Tail-call Optimization
When one function ends by calling another function, the compiler can engage in
tail-call optimization, in which the function being called reuses the caller's stack frame. This
procedure is most commonly used in the SPARC architecture, where the compiler reuses the
caller's register window in the function being called in order to minimize register
window pressure.
The presence of this optimization causes the return probe of the calling function
to fire before the entry probe of the called function. This ordering can
lead to quite a bit of confusion. For example, if you wanted to
record all functions called from a particular function and any functions that this
function calls, you might use the following script:
fbt::foo:entry
{
self->traceme = 1;
}
fbt:::entry
/self->traceme/
{
printf("called %s", probefunc);
}
fbt::foo:return
/self->traceme/
{
self->traceme = 0;
}
However, if foo() ends in an optimized tail-call, the tail-called function, and therefore
any functions that it calls, will not be captured. The kernel cannot be
dynamically deoptimized on the fly, and DTrace does not wish to engage in
a lie about how code is structured. Therefore, you should be aware of
when tail-call optimization might be used.

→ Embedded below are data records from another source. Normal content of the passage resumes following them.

Calculations on C$_{4}$H$_{9}$PO$_{4}$S (Pc) with r2SCAN+D3(BJ) yield a conduction-band effective mass of 3.07 m₀.

Calculations on RbLi2BrCl2 (Immm) (-1.6% uniaxial strain along [010]) with DFT-HSE06 yield a conduction-band effective mass of 0.40 m₀.

With rVV10, we obtain for C$_{10}$H$_{14}$O$_{4}$Pt (P$\bar{1}$) (at a pressure of 6 GPa) (remark: doubtful) a conduction-band effective mass of 1.93 m₀.

Calculations on RbNaPb2Sb2 (P3m1) with DFT-r2SCAN yield a conduction-band effective mass of 0.24 m₀.

With DFT-HSE06, we obtain for pyrite-type SnO2 (Pa-3) (+2.25% shear strain between [110] and [001]) a conduction-band effective mass of 0.19 m₀. As measured, unstrained SnO2 (P42/mnm) has an electron mass of 0.3 m_e (density-of-states).

Calculations on Na2MgBr2Cl2 (I4/mmm) with DFT-HSE06 yield a conduction-band effective mass of 0.35 m₀.

Calculations on Ca$_{2}$SiO$_{4}$ (C2S) (P2$_{1}$/m) with DFT-PBEsol yield a conduction-band effective mass of 0.52 m₀.

With mBJ, we obtain for gray selenium ([11$\bar{2}$0]–[0001] shear strain: +1.5%) a conduction-band effective mass of 0.43 m₀.

Calculations on Cd$_{3}$SbCl$_{3}$ (Pm) with DFT-r2SCAN yield a conduction-band effective mass of 0.23 m₀.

Tail-call optimization is likely to be used in source code similar to the
following example:
return (bar());
Or in source code similar to the following example:
(void) bar();
return;
Conversely, function source code that ends like the following example cannot have
its call to bar() optimized, because the call to bar() is not a
tail-call:
bar();
return (rval);
You can determine whether a call has been tail-call optimized using the following
technique:
While running DTrace, trace arg0 of the return probe in question. arg0 contains the offset of the returning instruction in the function.
After DTrace has stopped, use mdb(1) to look at the function. If the traced offset contains a call to another function instead of an instruction to return from the function, the call has been tail-call optimized.
Due to the instruction set architecture, tail-call optimization is far more common on
SPARC systems than on x86 systems. The following example uses mdb to
discover tail-call optimization in the kernel's dup() function:
# dtrace -q -n fbt::dup:return'{printf("%s+0x%x", probefunc, arg0);}'
While this command is running, run a program that performs a dup(2),
such as a bash process. The above command should provide output similar to
the following example:
dup+0x10
^C
Now examine the function with mdb:
# echo "dup::dis" | mdb -k
dup: sra %o0, 0, %o0
dup+4: mov %o7, %g1
dup+8: clr %o2
dup+0xc: clr %o1
dup+0x10: call -0x1278 <fcntl>
dup+0x14: mov %g1, %o7
The output shows that dup+0x10 is a call to the fcntl() function
and not a ret instruction. Therefore, the call to fcntl() is an example
of tail-call optimization.